3. The attempt at a solution

we have two unknowns, how can we solve it?!?!

2. Feb 28, 2013

### SammyS

Staff Emeritus
The time in this equation should be (t - 0.50), if t is the time in the previous equation .
Two equations in two unknowns.

3. Feb 28, 2013

### ahmedb

i still don't get the answer, can you explain the steps please

4. Feb 28, 2013

### SammyS

Staff Emeritus
First rewrite the second equation,

d=10(t)-1/2(a)(t)2 ,

using (t - 0.5) in place of t. (This is because the second stone is in the air for 1/2 second less time than the first stone.)

Then "FOIL" the (t - 0.5)2, multiply out everything in the expression and then collect terms.

See what you have then.

5. Feb 28, 2013

### ahmedb

so after you foil, you make the displacement equal to each other, and then solve for t, and then plug "T" into the original equation?

6. Feb 28, 2013

### SammyS

Staff Emeritus
Yes.

7. Feb 28, 2013

### ahmedb

can you also do: d= -1/2(a)(t+.5)^2

cas the ffirst stone is .5 seconds in air longer than the second stone

8. Feb 28, 2013

### SammyS

Staff Emeritus
You can do either

t for the first stone and (t - 0.5) for the second stone,

OR

(t - 0.5) for the first stone and t for the second stone,

but not both (t + 0.5) and (t - 0.5).

9. Feb 28, 2013

### ahmedb

don't you mean "t for the first stone and (t "+" 0.5) for the second stone,"?

10. Feb 28, 2013

### SammyS

Staff Emeritus
No. No matter how you express the time for each stone the time for the second stone is always 0.5 s less than the time for the first stone.

Therefore, the time for the first stone is always 0.5 s more than the time for the second stone.

11. Feb 28, 2013

### ahmedb

(t - 0.5) for the first stone and t for the second stone,

for that cas the time for the first one is 5 less than the time for the second stone.

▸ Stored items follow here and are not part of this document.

Calculated properties

Formula; Symmetry; Case; Theory; Result
monoclinic Ta2GaCl6; C2/m; -; OFR2; electronic DOS in a window of about ±0.2 eV centered on the Fermi energy 0.127 states/eV per atom
CoPtPd2Si5; P3m1; +3% uniaxial strain along [0001], other dimensions held; HSEsol+SOC; "electronic DOS in a window of about ±0.2 eV centered on the Fermi energy 0.272 states/eV per atom; total energy per atom referenced to zero strain 9.577 meV per atom; axial stress under uniaxial loading (tensile positive) 6.588 GPa"
tetragonal Pd5InSb; P4/mmm; -; DFT-PBEsol; electronic DOS in a window of about ±0.2 eV centered on the Fermi energy 0.191 states/eV per atom
orthorhombic Au4Mg3; Immm; in the unit cell of Au4Ag3; DFT (r2SCAN); electronic DOS in a window of about ±0.2 eV centered on the Fermi energy 0.261 states/eV per atom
Calculated properties

HSE06 gives a Ni_In center in ordered In₀.₁₂₅Al₀.₈₇₅N in Cm (ordered phase of the alloy) a distance between Ni and its nearest neighbor N in the +1 charge state of 1.88 Å, a magnitude of the Ni displacement from its lattice site for defect charge +1 of 0.01 Å, a distance between Ni and its nearest neighbor N in the 0 charge state of 1.92 Å, a magnitude of the Ni displacement from its lattice site for defect charge 0 of 0.02 Å, a distance between Ni and its nearest neighbor N in the -1 charge state of 2.00 Å and a magnitude of the Ni displacement from its lattice site for defect charge -1 of 0.03 Å.
DD-RSH-CAM predicts that a Ni_In center in w-indium nitride (remark: this charge state isn't settled) has a distance between Ni and its nearest neighbor N in the +3 charge state of 1.90 Å, a magnitude of the Ni displacement from its lattice site for defect charge +3 of 0.84 Å, a distance between Ni and its nearest neighbor N in the 0 charge state of 1.97 Å and a magnitude of the Ni displacement from its lattice site for defect charge 0 of 0.01 Å.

so is this correct "(t + 0.5) for the first stone and t for the second stone,"?

12. Feb 28, 2013

### SammyS

Staff Emeritus
Then, while the first stone falls for say 1 second, the the second stone would fall for 1 + 0.5 seconds. That's just not correct.

13. Feb 28, 2013

### ahmedb

ohh lol, now i get it, thanks :D